§ Problem to work on
Using the text below about the #WakeUpCall selfie, explain in one to three sentences why its writer generally loves these kinds of campaigns.

§ Selected text
______

It seems like every charity is taking to social media to become the next Ice Bucket Challenge. But when does it become too much?
Writing for The Guardian, Hadley Freeman explains that while she gritted her teeth through the #NoMakeUpSelfie craze and of course, the #IceBucketChallenge, the latest trend in celebrity “slacktivism” is just too much for her.
It’s organized by UNICEF, and called the #WakeUpCall selfie.
In this social media campaign, celebrities take a photo of themselves, sometimes a video, when they wake up first thing in the morning. The point is to start a “Wake Up Call” for Syria.
When you post the #WakeUpCall selfie, you are tasked with making a donation, posting your photo with the caption Text SYRIA To 70007 to donate, and nominate three others.
In her words:
A photo of Jeremy Clarkson in bed first thing in the morning does not make me want to give to Unicef’s Syria emergency appeal.
I generally love these kinds of campaigns – it gets media attention, hopefully raises lots of money and increases awareness on a specific issue. It seems like a win-win for everyone – right?
However, I tend to also agree with Freeman when she writes:
The charity celebrity selfie I would like to see is one in which (Elle) Macpherson and (Nicky) Hilton point to a map and show they know where Syria is.

______

§ Recorded data
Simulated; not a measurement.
{"material": "amorphous Zn₄₆In₂₆Si₁₅Ga₁₃ oxide", "nominal_atomic_percent": {"Ga": 5.54, "In": 11.09, "O": 57.36, "Si": 6.4, "Zn": 19.62}, "how_its_cells_were_made": "The learned potential PET-MAD-S 1.6 cooled 6 melts of about 100 atoms (starting temperature 2800 to 3300 K) at 61 to 72 K/ps, with its pressure corrected to DFT's, to 45% of their starting temperature, and then to 300 K in a few ps. VASP, in r²SCAN+rVV10 without spin, then relaxed each glass's atoms and volume at 0 K. Springs kept the hot anions from pairing. So fast a quench leaves more disorder than a real glass has, and the composition may really crystallise or unmix.", "cell": "Number 5 of 6. One cell's values scatter about the glass's.", "atoms_in_the_cell": {"Ga": 6, "In": 12, "O": 59, "Si": 6, "Zn": 20}, "structure": {"method": "A learned potential's quench, last relaxed in r²SCAN+rVV10 by our DFT code.", "cubic_cell_side_angstrom": 10.832, "positions_angstrom": {"Ga": [[8.64, 0.32, 8.49], [4.64, 4.71, 6.38], [1.43, 7.03, 10.14], [8.88, 0.25, 2.97], [4.05, 7.51, 7.95], [8.68, 3.45, 7.81]], "In": [[1.22, 0.43, 1.73], [9.31, 2.39, 0.23], [5.48, 9.85, 2.58], [3.09, 0.55, 4.73], [4.15, 4.7, 9.73], [4.8, 5.78, 3.04], [2.32, 3.44, 3.96], [7.62, 8.2, 7.16], [9.76, 6.12, 0.93], [0.73, 4.18, 9.6], [4.46, 10.21, 10.45], [2.48, 8.4, 4.87]], "O": [[3.1, 6.52, 9.49], [0.82, 5.44, 0.35], [5.93, 7.7, 3.08], [8.7, 4.45, 4.39], [5.5, 8.42, 6.83], [9.46, 0.01, 4.67], [5.28, 0.81, 9.05], [2.16, 1.5, 3.12], [1.9, 1.07, 8.49], [10.22, 7.18, 9.96], [8.01, 0.95, 10.25], [4.02, 8.9, 1.25], [7.45, 10.23, 7.35], [4.49, 2.21, 4.01], [7.93, 7.26, 0.77], [3.85, 9.28, 8.64], [1.93, 10.12, 6.03], [1.02, 8.76, 9.06], [7.18, 3.73, 9.15], [5.04, 5.88, 7.85], [5.31, 0.67, 1.28], [0.29, 3.66, 3.85], [9.25, 9.66, 9.61], [1.52, 7.93, 0.94], [2.47, 3.13, 9.97], [6.02, 3.41, 5.93], [3.47, 4.32, 2.46], [5.2, 3.34, 0.16], [7.91, 7.38, 5.26], [4.81, 1.06, 6.28], [5.73, 6.16, 10.72], [0.34, 8.37, 4.71], [2.79, 7.34, 6.6], [8.7, 4.31, 0.91], [4.3, 3.49, 7.94], [0.83, 5.63, 8.19], [6.89, 1.25, 4.52], [10.04, 3.19, 6.34], [1.95, 9.52, 2.83], [4.32, 9.68, 4.35], [5.46, 5.88, 5.08], [9.93, 3.08, 9.13], [6.3, 9.01, 10.64], [7.88, 1.83, 7.48], [2.05, 2.09, 5.84], [8.3, 5.2, 7.17], [9.76, 8.1, 7.51], [10.19, 0.22, 7.38], [3.01, 4.66, 5.55], [9.65, 7.16, 2.74], [6.3, 4.32, 2.49], [8.73, 1.88, 2.17], [7.62, 9.83, 2.32], [3.07, 7.23, 3.13], [0.51, 1.68, 0.08], [7.37, 7.25, 9.01], [2.67, 0.46, 0.11], [10.21, 10.31, 1.85], [10.73, 5.62, 5.6]], "Si": [[2.7, 8.32, 1.95], [10.18, 4.16, 5.02], [10.24, 8.52, 9.04], [6.74, 7.45, 10.51], [5.64, 2.01, 5.15], [1.92, 1.58, 10.04]], "Zn": [[8.15, 0.7, 5.87], [0.4, 1.66, 6.71], [4.77, 2.84, 2.08], [6.16, 1.67, 10.63], [8.03, 3.53, 2.85], [5.64, 7.9, 5.0], [10.7, 9.86, 5.86], [7.8, 7.81, 2.69], [0.02, 8.71, 2.75], [2.1, 9.93, 7.97], [9.76, 7.07, 4.72], [9.98, 6.12, 7.46], [3.23, 2.07, 7.36], [6.82, 5.47, 8.5], [8.05, 9.96, 0.36], [1.77, 5.69, 6.52], [6.02, 2.44, 8.09], [7.32, 5.37, 5.35], [6.76, 4.54, 0.53], [5.4, 10.34, 7.49]]}}, "density": {"method": "The volume that VASP's r²SCAN+rVV10 gave after the learned potential's quench.", "known_error": "It was 4% from the measured density (root mean square) in 45 oxide glasses and dense films.", "g_per_cm3": 5.51}, "thermal_conductivity": {"method": "Calculated by the harmonic theory of Allen and Feldman, in r²SCAN+rVV10 without spin, by our plane-wave PAW DFT code. That relaxed the cell's atoms again at its volume, to 0.003 eV/Å, and found its force constants by perturbation theory, at 500 eV and Γ. They were interpolated to 4×4×4 wavevectors, with the long-ranged forces of the Born charges. A mode's diffusivity sums its couplings to the others by the heat flux, and we gave that sum's delta function a Gaussian's standard deviation of 1 meV, which is four spacings of the lower half of the modes. The modes have Bose–Einstein statistics, and the structure is frozen at every temperature. Anharmonicity, the long free paths of sound waves, any electrons' heat and a film's interfaces are left out.", "known_error": "It usually reads low, and it failed its check on films. For about 55 bulk oxide glasses at room temperature, it gave a median 0.8 of the measured value, and 0.65 to 1.1 for eight in ten. About a quarter of those were measured as diffusivities, which we multiplied by our own heat capacities. For 19 oxide and nitride films the median was 0.8 too, but that range was 0.5 to 1.6, and it predicted the changes between one laboratory's films no better than assuming none. In–Zn and In–Ga–Zn oxides read 0.45 to 0.75, and no oxide of Hf or Zr could be checked. Other temperatures are nearly unchecked, and the cold values can be much lower still, as Si₃N₄'s was at 100 K.", "at_300_k_w_per_m_k": 0.713, "along_x_y_and_z_at_300_k_w_per_m_k": [0.728, 0.699, 0.711], "by_temperature_w_per_m_k": {"100 K": 0.42, "150 K": 0.54, "200 K": 0.621, "250 K": 0.675, "300 K": 0.713, "400 K": 0.759, "500 K": 0.784, "600 K": 0.799}}, "dielectric_response": {"method": "Perturbation theory in r²SCAN+rVV10 by our DFT code, on a shifted 2×2×2 mesh, with the ions' part from the harmonic modes at Γ. One soft mode can dominate that part in a cell.", "known_error": "These weren't themselves checked against measurements. In 356 oxide cells both constants were a median 2% above those of a method in VASP, whose static constant erred by about 25% against measured oxides. That one was 1.6 to 1.8 times too high for five of nine films with much La or Zr, and only 0.4 to 0.6 of the four highest measured constants, those of Nb₂O₅, SrTa₂O₆, LaLuO₃ and a bismuth borate.", "electronic_dielectric_constant": 3.81, "static_dielectric_constant": 12.3, "mean_born_charges_e": {"Ga": 3.02, "In": 3.21, "O": -2.0, "Si": 3.17, "Zn": 2.11}}, "run_times": ["r²SCAN+rVV10 relaxation, perturbation theory with a field and Allen–Feldman sums in our DFT code (103 atoms): 701 s on 16 vCPUs (AMD EPYC)."]}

______

§ Result for this task
The writer generally loves these kinds of campaigns because they get media attention, hopefully raise lots of money and increase awareness of a specific issue. That makes them seem like a win-win for everyone.